If you wanted a laundry list of what middle America despises about the new ‘value’ system being imposed by bureaucrats, this is it. Celebrity verses achievement. Facade over tangible results. Feel good over accomplishment. Geez, LJStrata and I have been fighting this mindless crap for decades while raising our kids. The guy definitely nailed it.

7 responses so far

7 Responses to “That Swath Of America Between “The Poor” & “Multinational CEOs””

  1. MerlinOS2 says:

    The overreach of the Progressive Socialists policies of Congress and their total chasing of the repeatedly failed Keynesian policies are totally doomed to failure and can potentially take our country into a long hard row in the process.

    The entitlement creep and the Soros agenda and Cloward Piven all come into play. This is a goal they have been trying to get to from the days of Wilson and FDR.

    When even Castro and Putin warn that top down government control of socialist economies don’t work in a moment of candor that alone should tell you something.

    Any person with a bit of economic sense can tell you that every last policy put in place by this congress and administration is almost the exact opposite of what should be done.

    Reich and Krugman babble on and try to paint a happy face but their house of cards is falling down.

  2. Mike M. says:

    Bravo Zulu, AJ.

    The Dems don’t seem to get the concept of the working-well-to-do. Doctors. Engineers. Skilled Craftsmen. Small but successful business owners. The upper middle class – or, as I like to call us, the Payers.

    Payers because we pay so much of the taxes. The truly rich, with multimillion dollar yearly incomes (or capital capable of generating a half-million in unearned income), have a wide range of ways to avoid taxes. We Payers don’t.
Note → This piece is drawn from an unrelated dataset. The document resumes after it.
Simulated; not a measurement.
{"formula": "Ag2V4O11", "space_group": "C2/m", "property": "point defect", "of": {"defect": "C on O's site", "site": ["O", "4i", 0.3187, 0, 0.3584]}, "method": {"name": "HSE06 supercell at one k-point, with the atoms held where r²SCAN left them after a search in PBEsol, and corrected for its size", "program": "VASP 6.6.1, with our DFT code for the band gap and the permittivities, and pydefect 0.10.1 for the correction"}, "notes": ["The remaining notes are on the crystal's structure and ground state.", "r²SCAN puts Cu's and Ag's filled d levels too high, so such a compound's gap is typically 0.8 to 1.5 eV too narrow, and can close."], "caution": "Some of these results are doubtful; see the notes after them.", "structure": {"cell": {"a": 15.271, "b": 3.542, "c": 9.449, "beta": 127.24}, "sites": [["Ag", "4i", 0.1172, 0, 0.7261], ["V", "4i", 0.1461, 0, 0.15], ["V", "4i", 0.3663, 0, 0.5776], ["O", "2a", 0, 0, 0], ["O", "4i", 0.1652, 0, 0.4092], ["O", "4i", 0.1782, 0, 0.0172], ["O", "4i", 0.3187, 0, 0.3584], ["O", "4i", 0.3465, 0, 0.7819], ["O", "4i", 0.5005, 0, 0.3119]], "relaxed_in": "r²SCAN", "starting_structure": "a measured one from the Crystallography Open Database"}, "values": {"host_band_gap_eV": 1.9, "stable_charges": null, "transition_levels": [{"charges": "+4/+3", "above_valence_band_eV": 0.89, "below_conduction_band_eV": 1.01}, {"charges": "+3/+2", "above_valence_band_eV": null, "below_conduction_band_eV": null}, {"charges": "+2/+1", "above_valence_band_eV": null, "below_conduction_band_eV": null}, {"charges": "+1/0", "above_valence_band_eV": null, "below_conduction_band_eV": null}]}, "ground_state": {"method": "r²SCAN", "program": "our DFT code", "energy_above_hull_meV_per_atom": 4, "magnetic_order": "none"}, "notes_on_the_results": {"notes": ["Charges from +4 to −2 were calculated, in a supercell of 102 atoms whose images lie 10.1 Å apart. There, at one mean-value k-point, away from Γ, VASP relaxed 23 defect structures with PBEsol, and then, with r²SCAN, the best at each charge that the defect held. A relaxation stops, often at its first step in the second functional, once it is predicted to gain under 4 meV more in the first or 8 meV in the second, and that gain is counted. One that runs out of steps may have up to 50 meV left. The size correction (after Kumagai and Oba) uses a static permittivity of 10 to 51 by axis. Of three sites it is on the one that is lowest at a charge of −2, by 0.12 and 1.00 eV in PBEsol. Its other charges were started only there, and on another site its levels may differ. Of the six sites that O has, only three were calculated.", "VASP then ran HSE06 on three of the defect's structures and on the perfect cell, with the atoms held. Those are the states that were stable in r²SCAN or might become so, and the hybrid hasn't tested any other charge. The valence-band top is the perfect cell's highest level, moved by r²SCAN's step from its k-point to the true top, and the gap of 1.9 eV is HSE06's by our DFT code.", "As the Fermi level rises through the gap, the defect's charge seems to go from +4 to +3, then +2, then +1, then 0. (+4/+3) lies 0.89 eV above the valence-band top and 1.01 eV below the conduction-band bottom. (+3/+2) isn't settled: at a charge of +2, a further electron may well be held like the one before it, but this method can't show by how much. (+2/+1) isn't settled: at a charge of +2, a further electron may well be held like the one before it, but this method can't show by how much. (+1/0) isn't settled: at a charge of +1, a further electron may well be held like the one before it, but this method can't show by how much. It isn't known whether the defect can turn negative.", "Counting from the valence-band top, the study from r²SCAN's energies, in the same gap, has (+4/+3) at 1.09 eV; (+3/+2) not settled; (+2/+1) not settled; (+1/0) not settled. Not all of that study's levels are settled.", "At a charge of +3, with one unpaired electron and 81% of the atoms' spin on one V, it has 1 O at 1.19 Å, where O had 1 V at 1.73 Å (of which 1 V is now 3.34 Å away), and lies 1.1 Å off the site, and one O atom has moved 0.8 Å towards the defect's site. At a charge of +4, it has 1 O at 1.18 Å, where O had 1 V at 1.73 Å (of which 1 V is now 2.95 Å away), and lies 1.1 Å off the site, and one O atom has moved 1.0 Å towards the defect's site.", "In HSE06 some of the charge is in a band at a charge of +2, so that state is left out.", "At a charge of +3, HSE06 leaves a force of 2.2 eV/Å, net of any in the perfect cell, on an atom, so that state might gain up to some tenths of an eV by relaxing.", "These further numbers aren't settled. A state at a charge of +2 isn't counted, since some of the charge is in a band. If it is counted, then by HSE06's own states, at +4, +3 and +2, (+3/+2) lies 0.28 eV below the conduction-band bottom. The energy of so spread an electron depends on the cell. At its one k-point, the perfect crystal's lowest empty level lies 0.00 eV above the conduction-band bottom, and the electron gains up to 0.11 eV by exchange with itself.", "No charge more positive than +4 was calculated, though it may reach one, so a level may be missing. Only the nearest neighbours are listed, so longer bonds may be left out."], "on_the_method": {"known_error": "Only two deep acceptors' levels were checked, which were 0.06 and 0.13 eV deeper than measured."}}, "run_times": {"this_property": ["Our DFT code, r²SCAN single point (17 atoms, 48 k-points): 9 s on 4 vCPUs (AMD EPYC).", "Our DFT code, HSE06 single point with band energies (17 atoms, 81 k-points, bands at 8 k-points): 3.9 min on 16 vCPUs (AMD EPYC).", "Our DFT code, r²SCAN single point with band energies (17 atoms, 108 k-points, bands at 4 k-points): 21 s on 4 vCPUs (AMD EPYC).", "Our DFT code, r²SCAN DFPT Γ-point phonons, permittivity and Born charges with their ground state (17 atoms, 120 k-points, further k-points of its own for the field's response): 73 s on 16 vCPUs (AMD EPYC).", "pydefect, finite-size charge corrections, 28 runs: 2 to 4 s each on 4 vCPUs, summing to 84 s.", "Its runs, timed or not, include those on the perfect crystal, and the semilocal search for the defect's structures."]}}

Instead, we get to pay…and pay…and pay.

    Personally, I think it may be time for a mini-Shrug.

    And don’t feel sorry for Congress. They have their paychecks…and an expense account, lucrative jobs as lobbyists for their family members, and a boatload of privileges unavailable to the ordinary citizen at any price.

  3. WWS says:

    Caught a fascinating article today – about how Obama is complaining more and more about how left wing bloggers are being too critical of this administration.
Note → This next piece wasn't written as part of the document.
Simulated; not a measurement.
{"formula": "HfSeS", "space_group": "C2/m", "property": "relaxed structure and formation energy", "method": {"name": "r²SCAN+rVV10", "program": "dft", "known_error": "On layered crystals in our tests, it missed measured formation enthalpies by 0.08 eV per atom and volumes by 1.9% on average. Its competing phases and elements may have used any of our builds. Put on one zero, their energies agreed within 0.13 meV per atom in nine of ten, but about one magnetic run in fifty ended in another state."}, "notes": ["A learned potential took the relaxation's first steps, and DFT finished it. No distortion of lower symmetry was looked for, except any that an order of spins or orbitals brings, so the crystal may be unstable against one.", "The values with spin–orbit coupling rest on a further run, with no atom moved. All the others leave it out.", "The hull is built from a list of measured and predicted phases of these elements, in the same method. Most of those were relaxed by a learned potential and then loosely by DFT, which in a few left the potential's cell as it was.", "In our tests the cohesive energies of 22 transition metals missed by 0.4 eV per atom on average, and a compound carries its elements' errors in proportion.", "A label such as Hf1 counts that element's sites, in the structure's order.", "The formation energy is relative to hcp Hf, trigonal Se and orthorhombic S₈."], "caution": "Some of these results are doubtful; see the notes after them.", "structure": {"cell": {"a": 12.631, "b": 3.69, "c": 6.39, "beta": 98.25}, "sites": [["Hf", "2a", 0, 0, 0], ["Hf", "2d", 0, 0.5, 0.5], ["Se", "4i", 0.1277, 0, 0.3701], ["S", "4i", 0.388, 0, 0.1356]], "relaxed_in": "r²SCAN+rVV10", "before_relaxation": {"source": "a calculated one from the Alexandria database", "space_group": "C2/m", "cell": {"a": 14.13, "b": 3.706, "c": 6.412, "beta": 96.39}, "sites": [["Hf", "2a", 0, 0, 0], ["Hf", "2d", 0, 0.5, 0.5], ["Se", "4i", 0.1153, 0, 0.3626], ["S", "4i", 0.4002, 0, 0.143]]}}, "values": {"formation_energy_eV_per_atom": -1.663, "energy_above_hull_meV_per_atom": 12, "cohesive_energy_eV_per_atom": 5.82, "band_gap_eV": 0.81, "gap_is_direct": false, "least_direct_gap_eV": 0.97, "density_g_per_cm3": 6.52, "volume_Å3_per_atom": 24.56, "magnetic_order": "none", "formation_energy_with_spin_orbit_eV_per_atom": -1.661, "band_gap_with_spin_orbit_eV": 0.73, "least_direct_gap_with_spin_orbit_eV": 0.89, "dimensions_of_bonding": 2, "is_polar": false, "nearest_neighbours_Å": {"Hf–S": 2.55, "Hf–Se": 2.66}, "neighbours": {"Hf1": "4 S at 2.55 Å and 2 Se at 2.66 Å [HfS₄Se₂ octahedron]", "Hf2": "2 S at 2.55 Å and 4 Se at 2.66 Å [HfS₂Se₄ octahedron]", "Se": "3 Hf at 2.66 Å", "S": "3 Hf at 2.55 Å"}, "shortest_distances_of_other_pairs_Å": {"Hf–Hf": 3.69}, "lowest_mixture_of_other_formulas": [{"formula": "HfS2", "space_group": "P-3m1", "share_of_atoms": 0.5, "formation_energy_eV_per_atom": -1.806, "structure_is_from": "the Materials Project"}, {"formula": "HfSe2", "space_group": "P-3m1", "share_of_atoms": 0.5, "formation_energy_eV_per_atom": -1.545, "structure_is_from": "the Materials Project"}], "energy_above_that_mixture_meV_per_atom": 12}, "notes_on_the_results": {"notes": ["Through its 2 Se and 4 S, Hf1 shares edges with 6 Hf. Through its 4 Se and 2 S, Hf2 shares edges with 6 Hf.", "The strongest bonds, judged by their lengths, form layers, and the shortest contact between those is Se–Se at 3.77 Å.", "Another structure of this formula, one from the Materials Project in space group P3m1, lies 10 meV per atom below the crystal. That structure has a formation energy of −1.674 eV per atom and 23.8 Å³ per atom, and is listed with 3 atoms in its primitive cell. On its own mesh of k-points, that structure's gap is 1.0 eV in r²SCAN+rVV10.", "No moments survive from a start with parallel spins.", "The band gap is indirect, from Γ to the zone-boundary point k = (1, 0, 0). The least direct gap lies at the zone-boundary point k = (1, 0, 0). Here k is in the reciprocal axes of the conventional cell.", "At its size, the gap in r²SCAN+rVV10 is typically 20 to 40% too narrow, by our tests, and can be under half the real one."]}, "run_times": {"relaxation_and_ground_state": ["The learned potential PET-MAD, first guess at the structure, which DFT may not use (6 atoms): 11 s on 4 vCPUs (Intel Xeon).", "r²SCAN+rVV10 single point, 3 runs (6 atoms): from 6 s (72 k-points, spin-polarised) to 14 s (288 k-points) on 4 vCPUs (AMD EPYC), summing to 28 s.", "r²SCAN+rVV10 relaxation, 2 runs (6 atoms): 12 s (128 k-points, 8 steps) and 13 s (270 k-points, 4 steps) on 16 vCPUs (AMD EPYC).", "r²SCAN+rVV10 single point with band energies (6 atoms, 160 k-points, bands at 234 k-points): 7 s on 16 vCPUs (AMD EPYC).", "r²SCAN+rVV10 single point with band energies (6 atoms, 160 k-points, bands at 10 k-points): 9 s on 4 vCPUs (AMD EPYC).", "r²SCAN+rVV10+SOC single point with band energies (6 atoms, 80 k-points, bands at 10 k-points): 8 s on 16 vCPUs (AMD EPYC).", "Together these used 14 vCPU-minutes."]}}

    http://www.politico.com/news/stories/0910/42864.html

    All other questions aside, does anyone think this kind of thing is going to make any blogger on any side *more* cooperative than they were before?

  4. lurker9876 says:

    Nope.

    I see that Gloria Allred’s efforts to discredit Meg Whitman is going to backfire on her. Hugh Hewitt did a good job on her. Meg Whitman also, fortunately, had proof discrediting Gloria once again.

    Interesting it’s the same woman that went after Ahrnold…

    BTW, The Senate bill for NASA just approved by the House tonight. Budgeted through 2013.

  5. lurker9876 says:

    And it is ironic that the lefties challenge people like us that do NASA work while complaining about big government, big and uncontrolled spending, tax hikes, fees, penalties. They claim that it is hypocritical of us to work for a “socialized” program; yet, we complain too much about “socialism”.

  6. AJStrata says:

    lurker,

    I agree, dirty tricks like Allred’s will backfire. It reminds people of the slimey way the Dems got Obamacare through.

    BTW, why is NASA ‘socialized’? Exploring space is expensive and scary, and has to be done at the national and international level. It is not the same as universal health care!

  7. smill1953 says:

    You sold me. I went on half.com and ordered “The Revolt of the Elites and the Betrayal of Democracy”.